If `A=[{:(a,b),(b,a):}] and A^(2)=[{:(alpha, beta),(beta, alpha):}]` then

To solve the problem, we need to find the relationship between the elements of the matrix \( A \) and the elements of the matrix \( A^2 \).
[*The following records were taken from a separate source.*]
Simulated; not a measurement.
{"formula": "Cs3BaHg2Cl9", "space_group": "P-3m1", "property": "relaxed structure and formation energy", "method": {"name": "r²SCAN+rVV10", "program": "dft"}, "notes": ["A learned potential took the relaxation's first steps, and DFT finished it. No distortion of lower symmetry was looked for, except any that an order of spins or orbitals brings, so the crystal may be unstable against one.", "The values with spin–orbit coupling rest on a further run, with no atom moved. All the others leave it out.", "The hull is built from a list of measured and predicted phases of these elements, in the same method. Most of those were relaxed by a learned potential and then loosely by DFT, which in a few left the potential's cell as it was.", "A label such as Cs1 counts that element's sites, in the structure's order.", "The formation energy is relative to bcc Cs, bcc Ba, solid Hg and Cl₂ molecules.", "Our list of phases has no other structure of this formula, so none was compared.", "The gap of a halide in r²SCAN+rVV10 is typically 25 to 35% too narrow, by our tests."], "values": {"formation_energy_eV_per_atom": -1.869, "energy_above_hull_meV_per_atom": 52, "cohesive_energy_eV_per_atom": 3.06, "band_gap_eV": 1.87, "gap_is_direct": true, "least_direct_gap_eV": 1.87, "density_g_per_cm3": 4.19, "volume_Å3_per_atom": 33.16, "magnetic_order": "none", "formation_energy_with_spin_orbit_eV_per_atom": -1.865, "band_gap_with_spin_orbit_eV": 1.8, "least_direct_gap_with_spin_orbit_eV": 1.8, "dimensions_of_bonding": 3, "is_polar": false, "nearest_neighbours_Å": {"Hg–Cl": 2.62, "Ba–Cl": 2.95, "Cs–Cl": 3.63}, "neighbours": {"Cs1": "12 Cl (6 at 3.79 and 6 at 3.82 Å) [CsCl₁₂ cuboctahedron]", "Cs2": "9 Cl (3 at 3.63 and 6 at 3.82 Å) [3 more Cl at 4.48 Å]", "Ba": "6 Cl at 2.95 Å [BaCl₆ octahedron, angles 83 to 97°]", "Hg": "6 Cl (3 at 2.62 and 3 at 2.68 Å) [HgCl₆ octahedron]", "Cl1": "2 Hg at 2.68 Å (180° apart) and 4 Cs (2 at 3.63 and 2 at 3.82 Å)", "Cl2": "1 Hg at 2.62 Å, 1 Ba at 2.95 Å and 3 Cs (1 at 3.79 and 2 at 3.82 Å)"}, "lowest_mixture_of_other_formulas": [{"formula": "Cs3Hg2Cl7", "space_group": "I4/mmm", "share_of_atoms": 0.8, "formation_energy_eV_per_atom": -1.645, "structure_is_from": "Alexandria"}, {"formula": "BaCl2", "space_group": "Pnma", "share_of_atoms": 0.2, "formation_energy_eV_per_atom": -3.03, "structure_is_from": "the Materials Project"}], "energy_above_that_mixture_meV_per_atom": 52}, "structure": {"cell": {"a": 7.636, "c": 9.852}, "sites": [["Cs", "1a", 0, 0, 0], ["Cs", "2d", "1/3", "2/3", 0.2932], ["Ba", "1b", 0, 0, 0.5], ["Hg", "2d", "1/3", "2/3", 0.8461], ["Cl", "3e", 0.5, 0, 0], ["Cl", "6i", 0.1715, 0.8285, 0.6921]], "relaxed_in": "r²SCAN+rVV10", "before_relaxation": {"source": "a calculated one from the Alexandria database", "space_group": "P-3m1", "cell": {"a": 7.812, "c": 10.049}, "sites": [["Cs", "1a", 0, 0, 0], ["Cs", "2d", "1/3", "2/3", 0.2855], ["Ba", "1b", 0, 0, 0.5], ["Hg", "2d", "1/3", "2/3", 0.8431], ["Cl", "3e", 0.5, 0, 0], ["Cl", "6i", 0.1714, 0.8286, 0.6913]]}}, "notes_on_the_results": {"notes": ["Through its 6 Cl, Ba shares corners with 6 Hg. Through its 6 Cl, Hg shares corners with 3 Ba and 3 Hg (Hg–Cl–Hg 180°). That count leaves out Cs.", "No moments survive from a start with parallel spins.", "The band gap is direct, at Γ. The valence bands are as high at L, to within 0.01 eV."], "on_the_method": {"known_error": "On compounds with a large volume per atom in our tests, it missed measured formation enthalpies by 0.06 eV per atom and volumes by 1.7% on average. Its competing phases and elements may have used any of our builds. Put on one zero, their energies agreed within 0.13 meV per atom in nine of ten, but about one magnetic run in fifty ended in another state."}}, "run_times": {"relaxation_and_ground_state": ["The learned potential PET-MAD, first guess at the structure, which DFT may not use (15 atoms): 12 s on 4 vCPUs (AMD EPYC).", "r²SCAN+rVV10 single point, 3 runs (15 atoms): from 15 s (18 k-points) to 18 s (100 k-points) on 4 vCPUs (Intel Xeon), summing to 50 s.", "r²SCAN+rVV10 relaxation (15 atoms, 18 k-points, 6 steps): 22 s on 4 vCPUs (Intel Xeon).", "r²SCAN+rVV10 single point with band energies (15 atoms, 18 k-points, bands at 24 k-points): 11 s on 16 vCPUs (Intel Xeon).", "r²SCAN+rVV10 single point with band energies (15 atoms, 18 k-points, bands at 11 k-points): 18 s on 4 vCPUs (Intel Xeon).", "r²SCAN+rVV10+SOC single point with band energies (15 atoms, 18 k-points, bands at 8 k-points): 17 s on 16 vCPUs (Intel Xeon).", "Together these used 14 vCPU-minutes."]}}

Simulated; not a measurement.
{"formula": "Tl2PbCeS4", "space_group": "P2/m", "property": "relaxed structure and formation energy", "method": {"name": "r²SCAN+rVV10", "program": "dft", "known_error": "On compounds with a large volume per atom in our tests, it missed measured formation enthalpies by 0.06 eV per atom and volumes by 1.7% on average. Its competing phases and elements may have used any of our builds. Put on one zero, their energies agreed within 0.13 meV per atom in nine of ten, but about one magnetic run in fifty ended in another state."}, "notes": ["A learned potential took the relaxation's first steps, and DFT finished it. No distortion of lower symmetry was looked for, except any that an order of spins or orbitals brings, so the crystal may be unstable against one.", "The values with spin–orbit coupling rest on a further run, with no atom moved. All the others leave it out. In our tests on four compounds of Pb, formation energies lay 0.12 eV per atom below measured enthalpies on average without the coupling, and 0.03 below with it.", "The hull is built from a list of measured and predicted phases of these elements, in the same method. Most of those were relaxed by a learned potential and then loosely by DFT, which in a few left the potential's cell as it was.", "Without spin–orbit coupling, which lowers free atoms of Tl, Pb, Bi and Po, the cohesive energy is too high.", "A label such as Tl1 counts that element's sites, in the structure's order.", "The formation energy is relative to hcp Tl, fcc Pb, fcc Ce and orthorhombic S₈.", "Our list of phases has no other structure of this formula, so none was compared.", "r²SCAN leaves the 4f electron of trivalent Ce at the Fermi level, which can make an insulator a metal. A partly filled 4f shell has several states in r²SCAN, and a calculation can end in one that is up to 0.1 eV per atom above the lowest.", "Its two gaps alone don't show whether spin–orbit coupling has inverted the bands.", "Without spin–orbit coupling, the gap in r²SCAN+rVV10 of a compound of Pb, Bi or Po can be far wider than the real one, as it is in PbTe and Bi₂Te₃.", "With spin–orbit coupling a gap in r²SCAN+rVV10 is usually too narrow, unless the bands are inverted, so it needn't be nearer the real one than the gap without."], "caution": "Some of these results are doubtful; see the notes after them.", "values": {"formation_energy_eV_per_atom": -1.106, "energy_above_hull_meV_per_atom": 20, "cohesive_energy_eV_per_atom": 4.16, "band_gap_eV": 0.25, "gap_is_direct": false, "least_direct_gap_eV": 0.31, "density_g_per_cm3": 6.72, "volume_Å3_per_atom": 27.33, "magnetic_order": "none", "formation_energy_with_spin_orbit_eV_per_atom": -1.039, "band_gap_with_spin_orbit_eV": 0.11, "least_direct_gap_with_spin_orbit_eV": 0.22, "dimensions_of_bonding": 3, "is_polar": false, "nearest_neighbours_Å": {"Ce–S": 2.69, "Pb–S": 2.93, "Tl–S": 3.12}, "neighbours": {"Tl1": "6 S (4 at 3.28 and 2 at 3.33 Å) [TlS₆ octahedron, angles 79 to 101°]", "Tl2": "6 S (2 at 3.12 and 4 at 3.14 Å) [TlS₆ octahedron, angles 77 to 103°]", "Pb": "6 S (2 at 2.93 and 4 at 2.94 Å) [PbS₆ octahedron, angles 82 to 98°]", "Ce": "6 S (2 at 2.69 and 4 at 2.78 Å) [CeS₆ octahedron, angles 83 to 97°]", "S1": "1 Ce at 2.69 Å, 2 Pb at 2.94 Å and 3 Tl (2 at 3.14 and 1 at 3.33 Å)", "S2": "2 Ce at 2.78 Å, 1 Pb at 2.93 Å and 3 Tl (1 at 3.12 and 2 at 3.28 Å)"}, "lowest_mixture_of_other_formulas": [{"formula": "Tl4CeS4", "space_group": "C2/m", "share_of_atoms": 0.54, "formation_energy_eV_per_atom": -1.008, "structure_is_from": "Alexandria"}, {"formula": "PbS", "space_group": "Fm-3m", "share_of_atoms": 0.25, "formation_energy_eV_per_atom": -0.671, "structure_is_from": "the Materials Project"}, {"formula": "Ce3S5", "space_group": "Pnma", "share_of_atoms": 0.12, "formation_energy_eV_per_atom": -2.321, "structure_is_by_analogy": true}, {"formula": "TlCe2S6", "space_group": "Immm", "share_of_atoms": 0.09, "formation_energy_eV_per_atom": -1.504, "structure_is_by_analogy": true}], "energy_above_that_mixture_meV_per_atom": 20}, "structure": {"cell": {"a": 7.221, "b": 4.153, "c": 7.664, "beta": 107.93}, "sites": [["Tl", "1a", 0, 0, 0], ["Tl", "1e", 0.5, 0.5, 0], ["Pb", "1f", 0, 0.5, 0.5], ["Ce", "1g", 0.5, 0, 0.5], ["S", "2m", 0.2622, 0, 0.7103], ["S", "2n", 0.2823, 0.5, 0.2946]], "relaxed_in": "r²SCAN+rVV10", "before_relaxation": {"source": "a calculated one from the Alexandria database", "space_group": "P2/m", "cell": {"a": 7.308, "b": 4.202, "c": 7.752, "beta": 107.97}, "sites": [["Tl", "1a", 0, 0, 0], ["Tl", "1e", 0.5, 0.5, 0], ["Pb", "1f", 0, 0.5, 0.5], ["Ce", "1g", 0.5, 0, 0.5], ["S", "2m", 0.2629, 0, 0.708], ["S", "2n", 0.2846, 0.5, 0.2976]]}}, "notes_on_the_results": {"notes": ["With a gap as narrow as this crystal's, r²SCAN+rVV10 can put the wrong valley lowest, as it does in Ge.", "Through its 6 S, Tl1 shares edges with 6 Tl, 4 Pb and 2 Ce, and corners with 6 Ce. Through its 6 S, Tl2 shares edges with 6 Tl, 2 Pb and 4 Ce, and corners with 6 Pb. Through its 6 S, Pb shares edges with 6 Tl, 2 Pb and 4 Ce, and corners with 6 Tl. Through its 6 S, Ce shares edges with 6 Tl, 4 Pb and 2 Ce, and corners with 6 Tl.", "No moments survive from a start with parallel spins.", "The band gap is indirect, from Γ to the zone-boundary point k = (0, 0.5, 0). The least direct gap lies at Γ. Here k is in the reciprocal axes of the conventional cell.", "Its Ce comes out tetravalent, with no moment, which is doubtful in a compound without N, O, F or Cl: in our tests Ce was trivalent in all 30 such compounds that had a gap and a measured structure, though most of their formulas ask for that. So the real crystal, if it exists, may have moments on Ce, and then a narrower gap or none, whatever the method's usual error."]}, "run_times": {"relaxation_and_ground_state": ["The learned potential PET-MAD, first guess at the structure, which DFT may not use (8 atoms): 11 s on 4 vCPUs (AMD EPYC).", "r²SCAN+rVV10 single point, 4 runs (8 atoms): from 6 s (54 k-points) to 22 s (48 k-points, spin-polarised) on 4 vCPUs (Intel Xeon), summing to 50 s.", "r²SCAN+rVV10 single point (8 atoms, 256 k-points): 8 s on 16 vCPUs (Intel Xeon).", "r²SCAN+rVV10 relaxation, 2 runs (8 atoms): 6 s (80 k-points, 7 steps) and 12 s (168 k-points, 3 steps) on 16 vCPUs.", "r²SCAN+rVV10 single point with band energies (8 atoms, 96 k-points, bands at 181 k-points): 7 s on 16 vCPUs (AMD EPYC).", "r²SCAN+rVV10 single point with band energies (8 atoms, 96 k-points, bands at 39 k-points): 20 s on 4 vCPUs (Intel Xeon).", "r²SCAN+rVV10+SOC single point with band energies, 2 runs (8 atoms, 54 k-points): 7 s (bands at 12 k-points) and 11 s (with a search for the band edges over many further k-points) on 16 vCPUs (Intel Xeon).", "Together these used 19 vCPU-minutes."]}}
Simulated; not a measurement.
{"formula": "BaBiCoO4", "space_group": "P-1", "property": "relaxed structure and formation energy", "method": {"name": "r²SCAN+U (U = 2.3 eV on Co)", "program": "dft", "known_error": "On oxides and halides with a U in our tests, it missed measured formation enthalpies by 0.03 eV per atom and volumes by 1% on average. Its competing phases and elements may have used any of our builds. Put on one zero, their energies agreed within 0.13 meV per atom in nine of ten, but about one magnetic run in fifty ended in another state."}, "notes": ["A learned potential took the relaxation's first steps, and DFT finished it. No distortion of lower symmetry was looked for, except any that an order of spins or orbitals brings, so the crystal may be unstable against one.", "The values with spin–orbit coupling rest on a further run, with no atom moved and the spins started along c. All the others leave it out. In our tests on four compounds of Pb, formation energies lay 0.12 eV per atom below measured enthalpies on average without the coupling, and 0.03 below with it.", "The hull is built from a list of measured and predicted phases of these elements, in the same method. Most of those were relaxed by a learned potential and then loosely by DFT, which in a few left the potential's cell as it was.", "The energies of the metals with a U, and of O₂, F₂ and Cl₂, each have a shift that is fitted to measured formation enthalpies.", "A label such as O1 counts that element's sites, in the structure's order.", "The formation energy is relative to bcc Ba, rhombohedral Bi, Co's fitted energy and O₂'s fitted energy.", "Our list of phases has no other structure of this formula, so none was compared.", "Its gap is called direct or indirect in the zone of the magnetic cell, which is twice as large as the crystal's primitive cell and folds its bands.", "In our tests on oxides, the gap in r²SCAN with a U missed measured ones by 0.5 eV on average, and was about as often too wide as too narrow.", "r²SCAN+U can choose the wrong magnetic order, or give one to a crystal that really has none.", "With a U, an order of the d orbitals can distort a crystal far more than it really does."], "caution": "Some of these results are doubtful; see the notes after them.", "values": {"formation_energy_eV_per_atom": -1.772, "energy_above_hull_meV_per_atom": 92, "band_gap_eV": 2.28, "gap_is_direct": false, "least_direct_gap_eV": 2.29, "density_g_per_cm3": 6.04, "volume_Å3_per_atom": 18.42, "magnetic_order": "antiferromagnetic", "kind_of_order_is_decided_in_this_method": true, "net_moment_μB_per_formula_unit": 0.0, "formation_energy_with_spin_orbit_eV_per_atom": -1.721, "band_gap_with_spin_orbit_eV": 2.27, "dimensions_of_bonding": 3, "is_polar": false, "nearest_neighbours_Å": {"Co–O": 1.75, "Bi–O": 2.05, "Ba–O": 2.62}, "neighbours": {"Ba": "8 O at 2.62 to 3.35 Å", "Bi": "4 O (3 at 2.05 to 2.14 and 1 at 2.50 Å) [BiO₄, all to one side, with angles of 73 to 142°]", "Co": "5 O at 1.75 to 2.22 Å", "O1": "1 Co at 1.91 Å, 1 Bi at 2.11 Å (Co–O–Bi 105°) and 2 Ba at 2.62 and 3.13 Å", "O2": "1 Co at 1.75 Å and 3 Ba (1 at 2.66, 1 at 2.99 and 1 at 3.07 Å)", "O3": "2 Co at 2.02 and 2.22 Å, 2 Bi at 2.14 and 2.50 Å and 1 Ba at 3.35 Å", "O4": "1 Co at 1.99 Å, 1 Bi at 2.05 Å (Co–O–Bi 108°) and 2 Ba at 2.67 and 2.72 Å"}, "shortest_distances_of_other_pairs_Å": {"Co–Co": 3.14, "Bi–Co": 3.19, "Ba–Co": 3.43, "Bi–Bi": 3.53, "Ba–Bi": 3.72}, "lowest_mixture_of_other_formulas": [{"formula": "Ba2Bi2O5", "space_group": "P2_1/c", "share_of_atoms": 0.429, "formation_energy_eV_per_atom": -2.173, "structure_is_from": "the Materials Project"}, {"formula": "Co3O4", "space_group": "Fd-3m", "share_of_atoms": 0.333, "formation_energy_eV_per_atom": -1.309, "structure_is_from": "the Materials Project"}, {"formula": "BaBiO3", "space_group": "C2/m", "share_of_atoms": 0.238, "formation_energy_eV_per_atom": -2.083, "structure_is_from": "the Materials Project"}], "energy_above_that_mixture_meV_per_atom": 92}, "structure": {"cell": {"a": 5.491, "b": 6.892, "c": 7.671, "alpha": 65.92, "beta": 77.62, "gamma": 89.33}, "sites": [["Ba", "2i", 0.2457, 0.2387, 0.0244], ["Bi", "2i", 0.4058, 0.2322, 0.5298], ["Co", "2i", 0.1387, 0.6725, 0.2937], ["O", "2i", 0.0638, 0.0933, 0.7338], ["O", "2i", 0.2241, 0.5741, 0.1141], ["O", "2i", 0.2343, 0.5038, 0.5512], ["O", "2i", 0.438, 0.8711, 0.2309]], "relaxed_in": "r²SCAN+U (U = 2.3 eV on Co)", "before_relaxation": {"source": "a calculated one from the Alexandria database", "space_group": "P2_1/m", "cell": {"a": 6.426, "b": 5.937, "c": 7.465, "beta": 114.03}, "sites": [["Ba", "2e", 0.2148, 0.25, 0.4651], ["Bi", "2e", 0.2984, 0.25, 0.0239], ["Co", "2e", 0.7739, 0.25, 0.795], ["O", "2e", 0.9579, 0.25, 0.6653], ["O", "2e", 0.9902, 0.25, 0.0664], ["O", "4f", 0.4304, 0.5061, 0.251]]}}, "notes_on_the_results": {"notes": ["The crystal's relaxation began in space group P2_1/m with 14 atoms in the primitive cell, and didn't keep that symmetry.", "Through its 8 O, Ba shares faces with 1 Bi and 1 Co, edges with 4 Ba and 2 Co, and corners with 2 Ba, 3 Bi and 2 Co. Through its 4 O, Bi shares a face with 1 Ba, edges with 1 Bi and 2 Co, and corners with 3 Ba and 2 Co. Through its 5 O, Co shares a face with 1 Ba, edges with 2 Ba, 2 Bi and 1 Co, and corners with 2 Ba and 2 Bi.", "Occupations of the d shells' natural orbitals, out of 1 for each spin, with U = 2.3 eV on Co: Co, majority 1.00 × 2, 0.99 × 3 and minority 0.99, 0.35, 0.29, 0.23, 0.17.", "The electrons with a U may settle in several states, and this is the lowest that a search found in this cell. The orbitals with a U have less symmetry than the starting structure, and the atoms were free to follow."]}, "run_times": {"relaxation_and_ground_state": ["The learned potential PET-OMat, first guess at the structure, which DFT may not use (14 atoms): 21 s on 4 vCPUs (AMD EPYC).", "r²SCAN+U single point, 16 runs (14 atoms): from 12 s (36 k-points, light settings) to 81 s (72 k-points, spin-polarised, light settings) on 4 vCPUs (AMD EPYC), summing to 7.7 min.", "r²SCAN+U single point, 24 runs: from 9 s (28 atoms, 18 k-points, spin-polarised, light settings) to 54 s (28 atoms, 90 k-points, spin-polarised) on 16 vCPUs, summing to 6.5 min.", "r²SCAN+U search for the lowest filling of the orbitals, 3 runs (spin-polarised, light settings): from 25 s (14 atoms, 12 k-points) to 5.7 min (14 atoms, 18 k-points) on 4 vCPUs (AMD EPYC), summing to 6.6 min.", "r²SCAN+U relaxation, 5 runs (14 atoms): from 9 s (45 k-points, 2 steps) to 45 s (36 k-points, spin-polarised, 17 steps) on 16 vCPUs (AMD EPYC), summing to 1.9 min.", "r²SCAN+U single point with band energies, 3 runs (28 atoms, spin-polarised): from 18 s (12 k-points, bands at 14 k-points) to 69 s (90 k-points, bands at 94 k-points) on 16 vCPUs (AMD EPYC), summing to 2.2 min.", "r²SCAN+U+SOC single point with band energies (28 atoms, 12 k-points, bands at 14 k-points): 41 s on 16 vCPUs (AMD EPYC).", "Together these used 4.0 vCPU-hours."]}}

Given: \[ A = \begin{pmatrix} a & b \\ b & a \end{pmatrix} \] \[ A^2 = \begin{pmatrix} \alpha & \beta \\ \beta & \alpha \end{pmatrix} \] ### Step 1: Calculate \( A^2 \) To find \( A^2 \), we multiply matrix \( A \) by itself: \[ A^2 = A \cdot A = \begin{pmatrix} a & b \\ b & a \end{pmatrix} \cdot \begin{pmatrix} a & b \\ b & a \end{pmatrix} \] ### Step 2: Perform the multiplication Using the rule of matrix multiplication (the dot product of rows and columns), we calculate each element of \( A^2 \): 1. **Element (1,1)**: \[ a \cdot a + b \cdot b = a^2 + b^2 \] 2. **Element (1,2)**: \[ a \cdot b + b \cdot a = ab + ba = 2ab \] 3. **Element (2,1)**: \[ b \cdot a + a \cdot b = ba + ab = 2ab \] 4. **Element (2,2)**: \[ b \cdot b + a \cdot a = b^2 + a^2 \] Thus, we have: \[ A^2 = \begin{pmatrix} a^2 + b^2 & 2ab \\ 2ab & a^2 + b^2 \end{pmatrix} \] ### Step 3: Set the matrices equal to each other We know that: \[ A^2 = \begin{pmatrix} \alpha & \beta \\ \beta & \alpha \end{pmatrix} \] So we can equate the corresponding elements: 1. From the (1,1) position: \[ \alpha = a^2 + b^2 \] 2. From the (1,2) position: \[ \beta = 2ab \] ### Conclusion We have derived the relationships: \[ \alpha = a^2 + b^2 \quad \text{and} \quad \beta = 2ab \] ### Final Answer Thus, the correct relationships are: - \( \alpha = a^2 + b^2 \) - \( \beta = 2ab \)